### What you need to do
According to the text on car design below:
(a) Which coachbuilding firm led the pack in teardrop styling?
(b) Which car was sent to the USA for the French exhibit at the 1939 New York World's Fair?
(c) In which years did the Jaguar C-Type win Le Mans?

Selected text below:

I recently posted about the teardrop design motif favored by Norman Bel Geddes in the early 1930s. The linkage of the teardrop shape to aerodynamic streamlining resulted in an industrial design fashion during the 30s that eventually reached cliché proportions. Nevertheless, that shape is pleasing and its use in car bodies usually resulted in improved aerodynamic efficiency when compared to similar cars build prior to, say, 1935.

Although the teardrop motif was applied to large, often bulky sedans, it achieved its aesthetic zenith with sports cars. French sports cars, to be more specific. America didn't do sports cars in those days and the English apparently were too conservative style-wise to abandon traditional fenders for the teardrop kind. Same for the Germans, though a few examples of teardrop sports sedans can be found. And some late-1930s Alfa Romeos sported the teardrop motif.


But it was the French who dominated that style scene, with the coachbuilding firm Figoni & Falaschi leading the pack. If this interests you, try to locate a copy of Richard Adatto's book (French edition shown above, but the English version has a similar cover). It seems to be out of print, but it's worth tracking down if you love that kind of styling.

Here are some examples.

Gallery

Peugeot Andreau prototype - 1936
A sports sedan rather than a sports car, but I include it because it illustrates what was in the air of France when the cars show below were being conceived.

Dalahaye 135 Competition by Figoni et Falaschi - 1936

Delahaye 165 by Figoni et Falaschi - 1939
This car was sent to the USA for inclusion as part of the French exhibit at the 1939 New York World's Fair.

Delage D8-120 by Letourneur et Marchand - 1939

Talbot-Lago T150-C-SS by Figoni et Falaschi - 1938

Talbot-Lago T23 by Figoni et Falschi - c.1938
The ultimate French teardrop sports car.


Friday, May 6, 2011

Jaguar C-Type: When Race Cars Looked Like Cars


Once upon a time that ended in the late 1960s, road-racing cars looked somewhat like something one could buy from a dealer and drive away on the streets. I'll set aside so-called stock car racers and not even consider Formula types and deal with Le Mans type racers. (Here is a link containing further links to winners of the Les Vingt-Quatre Heures du Mans; click on those links to view photos of some of the winners.)


Above is a Porsche 917, the type that won Le Mans in 1970. It marks the start of Le Mans winners shaped unlike anything one is likely to drive on a street aside from a rare "supercar" -- an extremely low-production sports machine costing many hundreds of thousands of dollars.

One of the nicest-looking winners in the post - World War 2 period was the Jaguar C-Type that won in 1951 and 1953. I'm not sure that racing C-Types were street-legal, but it's easy to see that a street version could be built with suitable additions and deletions that wouldn't change its appearance much.

Below are two photos of the beauty. The first shows it in action, the second is of a restored or perhaps replica version.



Friday, April 1, 2011

Fastback Comeback


A rose may be a rose even if we call it a tulip. Nevertheless, be it by politicians or public relations flaks, there exists the practice of renaming things in order to affect how they are perceived.

Normally the hoped-for change is targeted at outsiders, but from time to time it's insiders who are intended to change perceptions with the change of name. Consider "garbage man" as opposed to "sanitation engineer."

End of Selected text.
Data for analysis below:

At the ML-HSE level, P on S's site in Cu2ZnGeS4 [I-42m] (remark: further charges may be stable) shows a transition level above valence band (0/-1) of 0.7 eV.
According to ML-r2SCAN+rVV10 with HSE06 band edges, the anti-ThCr2Si2-type Gd2BiO2 (001)/orthorhombic Si2CN4 (100) interface (remark: this method failed a lab check; 4f levels left out) has an electron barrier of 2.5 eV.
According to ML-r²SCAN, DyNb7O19 [P42/mnm] has a hole mass of 3 m_e.
According to ML-r²SCAN, Pd2NbCa3NaO8 [P-1] has a static permittivity of 17.
According to ML-r2SCAN+rVV10, Pd2Si (11−21) with a La (111) overlayer (remark: this method failed a lab check) has a work of separation of 3.0 J/m².
At the ML-r2SCAN+rVV10 level, C10H11Cl2N3Pd [P-1] (remark: without LO-TO splitting) shows a top optical phonon of 3355 cm-1.
At the ML-r2SCAN+rVV10 level, hexagonal CdS (10-10) deposited on cubic GaN (110) (remark: this method failed a lab check) shows a work of separation of 0.9 J/m².
According to ML-r²SCAN, SnZr2Ba4TeO12 [R3] has a hole mass of 1.1 m_e.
ZrGa2 on c-BN(001) was studied in ML-r2SCAN, where its interface energy per unit area equals 3.58 J m-2. Within ML-r2SCAN, ZrVSi on ZnO(000-1) is found to have an interface energy per unit area of -2.84 J m-2. Within ML-r2SCAN, the V3Pt/AlN(000-1) interface is found to have an interface energy per unit area of 2.45 J m-2. Within ML-r2SCAN, Sc3RuC4 on α-Ga2O3(0001) is found to have an interface energy per unit area of -4.02 J m-2. the HfB2/F-terminated diamond(111) interface was studied in ML-r2SCAN, where its interface energy per unit area equals -3.57 J m-2. the YZn12/ZnO(10-10) interface was studied in ML-r2SCAN, where its interface energy per unit area equals 0.28 J m-2. the TaPd2/c-BN(110) interface was studied in ML-r2SCAN, where its interface energy per unit area equals 3.80 J m-2. TiSi on O-terminated diamond(111) was studied in ML-r2SCAN, where its interface energy per unit area equals -5.18 J m-2. Within ML-r2SCAN, Hf5Ga3 on InGaAs2(001) is found to have an interface energy per unit area of -0.11 J m-2. the Zr3Si2/diamond(111) interface was studied in ML-r2SCAN, where its interface energy per unit area equals 3.18 J m-2. the CoSi2/β-Ga2O3(-201) interface was studied in ML-r2SCAN, where its interface energy per unit area equals -0.14 J m-2. the V/AlGaN2(0001) interface was studied in ML-r2SCAN, where its interface energy per unit area equals -0.76 J m-2. Within ML-r2SCAN, the Ni3Ge/CdZnTe2(001) interface is found to have an interface energy per unit area of 1.18 J m-2. NbSi2 on BeTe(110) was studied in ML-r2SCAN, where its interface energy per unit area equals 1.57 J m-2. ScIr on InGaP2(001) was studied in ML-r2SCAN, where its interface energy per unit area equals 0.27 J m-2. the CaAl2/ZnS(001) interface was studied in ML-r2SCAN, where its interface energy per unit area equals -0.87 J m-2. Within ML-r2SCAN, the Sc2Pt/AlGaN2(0001) interface is found to have an interface energy per unit area of -0.70 J m-2. the V2Ga5/GaP(001) interface was studied in ML-r2SCAN, where its interface energy per unit area equals 1.06 J m-2. Within ML-r2SCAN, the CuGa2/4H-SiC(0001) interface is found to have an interface energy per unit area of 1.38 J m-2. the CoAl/3C-SiC(001) interface was studied in ML-r2SCAN, where its interface energy per unit area equals 2.14 J m-2. the NiSi/Ge(110) interface was studied in ML-r2SCAN, where its interface energy per unit area equals 1.16 J m-2. Within ML-r2SCAN, RuSb on AlP(001) is found to have an interface energy per unit area of 0.88 J m-2. Within ML-r2SCAN, the NbCrN/InAlP2(110) interface is found to have an interface energy per unit area of 0.50 J m-2. the Sn/ZnSe(001) interface was studied in ML-r2SCAN, where its interface energy per unit area equals 0.40 J m-2.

Task: estimate the ML-r²SCAN result for neutral V_Ga in intermetallic ZnGa₅Al [P4/mmm] (Ga-rich).
Answer: defect formation energy -0.08 eV

Task: estimate the ML-r2SCAN+rVV10 result for neutral V_Te in AuP₄Te₇ [P3̄m1] (Te-rich).
Answer: defect formation energy 0.32 eV

Task: estimate the ML-r²SCAN result for neutral v_Ge in V₂Ge₃ (vanadium germanide) [Pmn2₁] (Ge-rich).
Answer: defect formation energy 1.26 eV

Q: What does ML-r²SCAN give for neutral v_Pb in alpha-BiO₅PbV (Pb-rich)?
A: The defect formation energy is 5.32 eV.

Task: estimate the ML-r²SCAN result for neutral V_O in CaBeTi₂O₆ (calcium beryllium titanium oxide) [R3] (O-rich).
Answer: defect formation energy 6.06 eV

Q: What does ML-r²SCAN give for a neutral Mn vacancy in MnV2Co2GeO11 [Pmma] (Mn-rich)?
A: The defect formation energy is 4.75 eV.

Task: estimate the ML-r²SCAN result for neutral V_S in SrBe₄S₅ (strontium beryllium sulfide) [I4/mmm] (S-rich).
Answer: defect formation energy 3.85 eV

Task: estimate the ML-r2SCAN+U result for neutral v_O in VTaO₅ (vanadium tantalum oxide) [C2/c] (O-rich).
Answer: defect formation energy 4.09 eV

Q: What does ML-r²SCAN give for neutral V_U in intermetallic UFe₂Al₆ [Immm] (U-rich)?
A: The defect formation energy is 2.53 eV.

Q: What does ML-PBEsol give for neutral V_Mn in Ge₆Mn₉Si₁₀ [Imm2] (Mn-rich)?
A: The defect formation energy is 1.40 eV.

Q: What does ML-r²SCAN give for neutral V_Cu in RbCuZrSe₃ (rubidium copper zirconium selenide) [Cmcm] (Cu-rich)?
A: The defect formation energy is 0.58 eV.

Q: What does ML-r²SCAN give for neutral V_Ti in Sr₄TiN₄ (strontium titanium nitride) [P1̄] (Ti-rich)?
A: The defect formation energy is 8.40 eV.

Task: estimate the ML-r²SCAN result for neutral V_Ti in TiC (titanium carbide) [Fm3̄m] (Ti-rich).
Answer: defect formation energy 8.07 eV

Q: What does ML-r²SCAN give for neutral V_Cu in BaCu₂PbS₄ (barium copper lead sulfide) [R3m] (Cu-rich)?
A: The defect formation energy is 0.48 eV.

Q: What does ML-r²SCAN give for neutral V_Y in intermetallic YNiIn₄ [Cmcm] (Y-rich)?
A: The defect formation energy is 2.11 eV.

Task: estimate the ML-r²SCAN result for neutral V_Ga in intermetallic LaPd₃Ga₂ [P6/mmm] (Ga-rich).
Answer: defect formation energy 1.49 eV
At the ML-r²SCAN+rVV10 level, tetragonal Pd4Se(100) on orthorhombic Mg2SiO4(100) (remark: this method failed a lab check) shows a work of separation of 1.22 J/m². According to ML-r²SCAN+rVV10, I4/mmm TiAl3(101) on Pnma CoB(110), fit 4 (remark: this method failed a lab check) has a work of separation of 4.42 J/m². At the ML-r²SCAN+rVV10 level, rhombohedral YOF(0001) on trigonal SrMg2As2(0001) (remark: this method failed a lab check) shows a work of separation of 0.53 J/m². At the ML-r²SCAN+rVV10 level, trigonal Pr2O3(01-11) on hexagonal WC(11-20), coincidence cell 2 (remark: this method failed a lab check) shows a work of separation of 2.23 J/m². At the ML-r²SCAN+rVV10 level, grossite CaAl4O7(100) on cubic Ge(110), coincidence cell 2 (remark: this method failed a lab check) shows a work of separation of 0.59 J/m². At the ML-r²SCAN+rVV10 level, cubic KZnF3(110) on orthorhombic Sc2Se3(001) (remark: this method failed a lab check) shows a work of separation of 1.05 J/m². According to ML-r²SCAN+rVV10, monoclinic NbSb2(20-1) on monoclinic MnPS3(001) (remark: this method failed a lab check) has a work of separation of 0.29 J/m². According to ML-r²SCAN+rVV10, Fd-3m Bi2Ir2O7(110) on Fm-3m SrF2(110) (remark: this method failed a lab check) has a work of separation of 0.84 J/m².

Estimates, from a fitted model

compound | ML-estimated bulk modulus [gigapascals]
Fe2N7 55
As4Ir2O 152
LaVSnC 108
Mn6AuP7S24 30.6
Eu2Mg3Fe6Si7 97
GdErO3 149
LaZnSb3Ni2 85
Ce4Al6Pd15 128
LuO 168
Zr3B2 148
Ag3Ca2S6Ta (space group No. 12) 59
Mg3Tl2O6 134
Y3OsO7 150
EuMg0.4Tl1.6 35.3
C0.96B0.04 267
LaRu4B12 238
TcMnCd 129
Ca0.081Si3Mg0.0656Fe2.925Al1.9Co0.0035O12 178
LiH3(RhO3)2 88
Mg0.962La0.001Al0.097Si0.94O2.989 153
Ca0.75Mg0.25F2 81
La7S6Cl9 59
Y2InC2 93
PrEuO3 134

crystal  symmetry  theory  ΔHf [eV/atom]
SrGe4O9  P321  ML-HSE06  -1.97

ScPSe2S2 [P-1]
functional: ML-r2SCAN+rVV10
phonon free energy Fph(100 K): 38.6 meV per atom

AgVF₆ [Fm3̄m]
functional: ML-DFT-r2SCAN
energy separation between the two highest valence bands: 0.010 eV

Ag₂CaCeF₈ [Pnnm]
functional: ML-r2SCAN shifted to the HSE06 gap
c-axis refractive index at 589 nm: 1.97

ScTi3Mn3VCr16 [P4/mmm]
functional: ML-DFT-r2SCAN
degree of spin polarisation at the Fermi energy: -5 %

KNaCuSe₄ [C2/c]
functional: ML-r2SCAN+rVV10
single-crystal elastic constant C66: 9.5 GPa

Ge₂NiGaN [P2₁/m]
functional: ML-r2SCAN+rVV10
DOS at the Fermi level: 0.220 per eV per atom

ZrMoSi [Pnma]
functional: ML-DFT-r2SCAN
single-crystal elastic constant C11: 309 GPa

NiIrCuSb [F4̄3m]
functional: ML-DFT-r2SCAN
absorption cross section per particle volume (C_abs/V) for a small sphere immersed in water, 400 to 700 nm: 19.1 μm²/μm³

Au₃LaZn₄ [Pmmm]
functional: ML-DFT-r2SCAN
N(EF) with SOC: 0.428 per eV per atom

NaTbP₂S₆ [P1̄]
functional: ML-r2SCAN+rVV10 and r2SCAN
hole Fröhlich parameter αh: 2.70

Sr3CaPr2Br2O7 [I4/mmm]
functional: ML-r2SCAN shifted to the HSE06 gap
long-wavelength birefringence: 0.034

CuAu₃Al₂ [Imma]
functional: ML-DFT-r2SCAN
Poisson ratio: 0.402

Sr₂InZrS₅ [Cmc2₁]
functional: ML-DFT-r2SCAN
cohesive energy (E_coh): 4.73 eV/atom

Im-3m Na(111) on Cmcm YGe(010), fit 3
functional: ML-r2SCAN+rVV10
work function difference (Na minus YGe): -0.14 eV

BeSe(110)/NdRhO₃(100)
functional: ML-r2SCAN+rVV10
interface dipole potential: 1.08 eV

Ta₃V₃Pt₄Au₄ [P3̄]
functional: ML-DFT-r2SCAN
absorption cross section per particle volume (C_abs/V) for a small sphere immersed in water, 700 to 1350 nm: 3.97 μm²/μm³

compound  symmetry  system  functional  remark  result
amorphous Sb<sub>37</sub>Se<sub>24</sub>Te<sub>39</sub>  -  -  ML-r²SCAN with HSE06's shift  a learned potential made the glass; this method failed a lab check  predicted Tauc gap 0.83 eV
Fm-3m NbN(100) on Fm-3m AgBr(100)  -  -  ML-r²SCAN+rVV10 with HSE06 band edges  this method failed a lab check  n-SBH 0.08 eV
Pt<sub>4</sub>PdTi<sub>5</sub>  P4/mmm  -  ML-r2SCAN meta-GGA  -  shear modulus 92 GPa
La2ZrInP2S2  R-3m  (0001) surface  ML-r2SCAN meta-GGA  -  work function 3.94 eV
strontium phosphate (Sr<sub>3</sub>(PO<sub>4</sub>)<sub>2</sub>)  Cmce  temperature: 300  ML-r2SCAN meta-GGA  -  mean κ<sub>lat</sub> at 300 K with no phonon–isotope scattering (r2SCAN phonon BTE) 1.80 W/m·K
Ir<sub>4</sub>La<sub>8</sub>Ba  C2/m  -  ML-r2SCAN meta-GGA  -  plasma energy ħω_p 1.99 eV
titanium nitride/germanium(100) Schottky contact  -  -  ML-r²SCAN with HSE06 band edges  this method failed a lab check  n-SBH 0.71 eV
amorphous Si87Mg13 oxynitride with 6% N  -  -  ML-r²SCAN+rVV10  a learned potential made the glass  density 2.39 g/cc
V<sub>3</sub>N  Cmme  (100) surface  ML-r2SCAN meta-GGA  -  work function 4.17 eV
cubic potassium chloride (100) covered by hexagonal magnesium diboride (10-11)  -  -  ML-r²SCAN+rVV10 with HSE06 band edges  this method failed a lab check  n-SBH 1.61 eV
HfIn<sub>2</sub>SrO<sub>6</sub>  R3  -  ML-r2SCAN meta-GGA  -  shear modulus 59 GPa
ZrIr<sub>2</sub>/beryllium telluride (110) Schottky contact  -  -  ML-r²SCAN with HSE06 band edges  this method failed a lab check  n-SBH 1.59 eV
lead(001) deposited on tungsten carbide-type tantalum nitride (10−10)  -  -  ML-r²SCAN+rVV10  this method failed a lab check  separation work 0.83 J m-2
silver (Ag)  -  dilute solid solution of aluminum  ML-r2SCAN meta-GGA  -  E<sub>sol</sub> relative to the pure solute element -0.16 eV
Ca4Zn13Au12  I-43m  -  ML-r2SCAN meta-GGA  -  shear modulus 24.4 GPa
crystalline ZrOs gate on amorphous alumina  -  -  ML-r2SCAN meta-GGA  a learned potential made the glass  ideal work of separation with unrelaxed surfaces 3.60 J m-2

Zr3Pd4Ge2Si2 in #71
functional: ML-r2SCAN
cohesive energy: 5.54 eV/atom

C12H20O2 in #4
functional: ML-r2SCAN+rVV10
universal anisotropy index: 1.37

Estimates, from a fitted model

For each compound: ML-estimated stiffness coefficient C11 [GPa]; ML-estimated melting point [kelvins]; ML-estimated highest phonon frequency [cm⁻¹]; ML-estimated hardness [GPa]
Tb2Ti2S7 134, 1539, 387, 3.45
NiIr3 457, 2077, 212, 2.41
Lu2Mg4CoGe2 132, 1379, 308, 5.1
SrCrI4Cl 31.3, 787, 278, 1.18
Ni0.952Cd0.048O 308, 2039, 488, 5.8
Fe1.9Ga0.1O3 313, 1716, 666, 8.4
NaBrF6 27.1, 438, 598, 1.20
W0.89V0.11 493, 3161, 277, 6.3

Estimates from a network trained on simulations for known or invented materials (not first-principles results)

With ML-r2SCAN, we obtain for H in Pt at 600 K a GB segregation free energy of -0.14 eV.
Calculations on Sn dissolved in Al at 550 K with ML-r2SCAN yield a GB segregation free energy of -0.67 eV.
Calculations on Mn in Cu at 500 K with ML-r2SCAN yield a GB segregation free energy of -0.24 eV.
Calculations on K dissolved in W at 500 K with ML-r2SCAN yield a GB segregation free energy of -2.73 eV.
With ML-r2SCAN, we obtain for O in Ir at 650 K a GB segregation free energy of -1.39 eV.
With ML-r2SCAN, we obtain for Al dissolved in Au at 900 K a GB segregation free energy of -0.28 eV.
Calculations on Ti dissolved in Ni at 550 K with ML-r2SCAN yield a GB segregation free energy of -0.41 eV.
Calculations on Br dissolved in Cu at 800 K with ML-r2SCAN yield a GB segregation free energy of -1.10 eV.
Calculations on Ir dissolved in Ni at 650 K with ML-r2SCAN yield a GB segregation free energy of -0.21 eV.
Calculations on Ti dissolved in Rh at 550 K with ML-r2SCAN yield a GB segregation free energy of -0.16 eV.
With ML-r2SCAN, we obtain for F dissolved in Al at 550 K a GB segregation free energy of -0.76 eV.
With ML-r2SCAN, we obtain for In in Mo at 650 K a GB segregation free energy of -0.92 eV.
With ML-r2SCAN, we obtain for Rh dissolved in Ru at 400 K a GB segregation free energy of -0.20 eV.
Calculations on Mg dissolved in Al at 550 K with ML-r2SCAN yield a GB segregation free energy of -0.32 eV.
Calculations on Zr in Ag at 900 K with ML-r2SCAN yield a GB segregation free energy of -0.12 eV.
With ML-r2SCAN, we obtain for Tl dissolved in Ag at 600 K a GB segregation free energy of -0.24 eV.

Tl2SeI6 / ML-estimated bandgap / 1.7 eV

The ML-estimated bandgap shown by Rb0.08LiTl0.92Se2 is 1.68 eV.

Estimates, from a fitted model

For each compound: ML-estimated Debye temperature [K]; ML-estimated volume per atom [Å³]; ML-estimated point of fusion [K]; ML-estimated formation enthalpy [eV/atom]
SrCu13, 320, 13.5, 1300, -0.03
Fe0.9Ni0.1Te0.963, 200, 21, 1100, -0.17
Ba0.6Sr0.4Pb3, 130, 32, 980, -0.45
Ru0.02Pt0.98, 240, 15.1, 1900, 0.04
GdTaNb, 180, 22, 1800, -0.01
Sc3Sn0.85Ge0.15S2, 390, 19.9, 2100, -1.69
ScPd2, 290, 16.5, 1700, -0.84
YCo2Mn2C, 390, 13.2, 1500, -0.31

| formula | symmetry | method | bulk modulus B [GPa] |
|---|---|---|---|
| PrAl₃V₁₅BPt | Cmm2, #35 | ML-r2SCAN | 154 |
| TiAlYCdO₆ | Pc, #7 | ML-r2SCAN | 204 |
| strontium lanthanum palladium germanide (Sr₂LaPd₄Ge₄) | Immm, #71 | ML-r2SCAN | 86 |
| Cs₂Ni intermetallic | C2/m, #12 | ML-r2SCAN | 8.4 |
| LaIn₄SnPt₄ intermetallic | P3m1, #156 | ML-r2SCAN | 112 |
| Hf₁₀Sr₂Si₂N₁₁ | R3̄m, #166 | ML-PBEsol | 213 |
| zirconium scandium niobium selenide (Zr₅Sc₄Nb₆Se₃₀) | C2/m, #12 | ML-r2SCAN+rVV10 | 33.0 |
| GeH₂SO₆ | P1, #1 | ML-r2SCAN+D4 | 43.0 |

# ML estimates for real and hypothetical materials

Calculations on orthorhombic Al2Ga21Fe5Au3 (Pnma) with ML-r2SCAN yield a predicted band gap E_g of 0.00 eV.
Calculations on a neutral Si vacancy in NiAlSi2P4 (I-42m) (Si-rich) with ML-r2SCAN yield a defect formation enthalpy ΔH_f of 2.03 eV.
With ML-r2SCAN, we obtain for rhombohedral Na4CeSm2In2O10 (R-3) (remark: 4f levels left out) a predicted band gap E_g of 2.68 eV.
Calculations on Cm B4C(010) on R-3 MgTiO3(0001) with ML-r²SCAN+rVV10 (remark: this method failed a lab check) yield a W_sep of 2.05 J m⁻².
Calculations on orthorhombic Pd3Au3Bi2 (Pmmm) with ML-r2SCAN yield a free-carrier plasma frequency of 4.80 eV.
With ML-r2SCAN, we obtain for Y3ScTeC2Se (P3m1) a shear elastic modulus of 66 GPa.
Calculations on CuPd(110) on Zr-terminated CaZrO3(010) (orthorhombic perovskite type) with ML-r²SCAN+rVV10 (remark: this method failed a lab check) yield a W_sep of 1.42 J m⁻².
Calculations on the (111) cubic SPt3 surface (Pm-3m) with an ML model of the study of adsorption in HSE06 (starting from r²SCAN+rVV10's structures) yield an E_ads of CO (HSE06) of -1.63 eV.
Calculations on amorphous Ge32Sb8Se60 with ML-HSE06 (remark: a learned potential made the glass) yield a predicted electronic gap not counting tail states of 2.06 eV.
With ML-r²SCAN+rVV10, we obtain for a film of rhombohedral BaTiO3(11-20) on hexagonal BeO(10-10) (remark: this method failed a lab check) a W_sep of 1.18 J m⁻².
With ML-r²SCAN+rVV10 with HSE06 band edges, we obtain for S on Se's site in InSe (C2/m) (remark: further charges may be stable) an ε(+1/0) − E_v of 0.01 eV.
With ML-HSE06, we obtain for Sr0.52Si0.4Ti0.08O1.48 glass (remark: a learned potential made the glass) a predicted energy gap including band tails of 4.92 eV.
A fitted model's guesses for real and hypothetical materials (not first-principles results)

We ran ML-r²SCAN on barium aluminum oxide (Ba5Al5O) in P-6m2, #187 and found that its R at the reflectance dip is 43.4 %.

When Ba3PdY3Sn2 in P-62m is calculated with ML-r²SCAN, the R at the reflectance dip is 37.9 %.

When CaScAg4Zn2 in R-3m is calculated with ML-r²SCAN, the R at the reflectance dip is 45.9 %.

We ran ML-r²SCAN on V3Fe2Ni3 in Immm and found that its R at the reflectance dip is 54.4 %.

When hafnium titanium tin carbide (HfTi2SnC) in P4/mmm, #123 is calculated with ML-r²SCAN, the R at the reflectance dip is 42.5 %.

When intermetallic Nd3Ag4Au4 in Immm, #71 is calculated with ML-r²SCAN, the R at the reflectance dip is 41.4 %.

We ran ML-r²SCAN on intermetallic ZrTa14Nb in Cmmm, #65 and found that its R at the reflectance dip is 35.9 %.

We ran ML-r²SCAN on calcium palladium germanide (CaPd2Ge) in Pnma, #62 and found that its R at the reflectance dip is 46.7 %.

We ran ML-r²SCAN on W2RuAl in I4/mmm and found that its R at the reflectance dip is 50.7 %.

We ran ML-r²SCAN on intermetallic Y3Pd2Al7 in R-3m, #166 and found that its R at the reflectance dip is 49.4 %.

We ran ML-r²SCAN on intermetallic HfZrAl in P4/mmm, #123 and found that its R at the reflectance dip is 48.2 %.

We ran ML-r²SCAN on intermetallic MgNbNi2 in I4/mmm, #139 and found that its R at the reflectance dip is 49.2 %.

When Cu3Au7 in P4/mmm is calculated with ML-r²SCAN, the R at the reflectance dip is 47.4 %.

When indium tin nitride (InSnN2) in P4/mmm, #123 is calculated with ML-r2SCAN+rVV10, the R at the reflectance dip is 12.6 %.

We ran ML-r²SCAN on La5Hf4Te3Se8 in Pmmm, #47 and found that its R at the reflectance dip is 20.7 %.

We ran ML-r2SCAN+rVV10 on Ba2Sn2As2P in C2/m, #12 and found that its R at the reflectance dip is 35.3 %.

When intermetallic Mg3Ir2NiPd3 in P-62m, #189 is calculated with ML-r²SCAN, the R at the reflectance dip is 52.9 %.

When intermetallic Ca6MgPd5 in Imma, #74 is calculated with ML-r²SCAN, the R at the reflectance dip is 41.6 %.

We ran ML-r²SCAN on intermetallic CaSc8 in I4/mmm, #139 and found that its R at the reflectance dip is 39.3 %.

When Mg2FeGeN in P4/mmm, #123 is calculated with ML-r²SCAN, the R at the reflectance dip is 44.3 %.

When CaRhSi3 in I4mm is calculated with ML-r²SCAN, the R at the reflectance dip is 42.9 %.

We ran ML-r²SCAN on intermetallic Y10Zn6Ga9Pt5 in I-4m2, #119 and found that its R at the reflectance dip is 47.6 %.

When CuZnNi in Pnma is calculated with ML-r²SCAN, the R at the reflectance dip is 48.3 %.

When silver copper germanide (AgCuGe) in Pnma, #62 is calculated with ML-r²SCAN, the R at the reflectance dip is 57.3 %.

When manganese cobalt germanide (Mn3Co2Ge5) in P3m1, #156 is calculated with ML-r²SCAN, the R at the reflectance dip is 45.7 %.

We ran ML-r²SCAN on Mg7Al13 in P-3m1 and found that its R at the reflectance dip is 80.8 %.

We ran ML-r²SCAN on lanthanum yttrium indium germanide (LaYIn2Ge2) in P-3m1, #164 and found that its R at the reflectance dip is 48.0 %.

When Mg2Ga3Si2 in C2/m is calculated with ML-r²SCAN, the R at the reflectance dip is 65.6 %.

We ran ML-r²SCAN on strontium iron zinc carbide (Sr2Fe4ZnC3) in P-6m2, #187 and found that its R at the reflectance dip is 39.1 %.

When intermetallic MnCo5Ga2 in R-3m, #166 is calculated with ML-r²SCAN, the R at the reflectance dip is 46.8 %.

When intermetallic Sr6Er8Mg3Ga2 in Cm, #8 is calculated with ML-r²SCAN, the R at the reflectance dip is 48.8 %.

When intermetallic MgPd6Ni5 in Cmcm, #63 is calculated with ML-r²SCAN, the R at the reflectance dip is 58.7 %.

End of Data for analysis.

### Answer box
(a) Figoni & Falaschi
(b) The Delahaye 165
(c) 1951 and 1953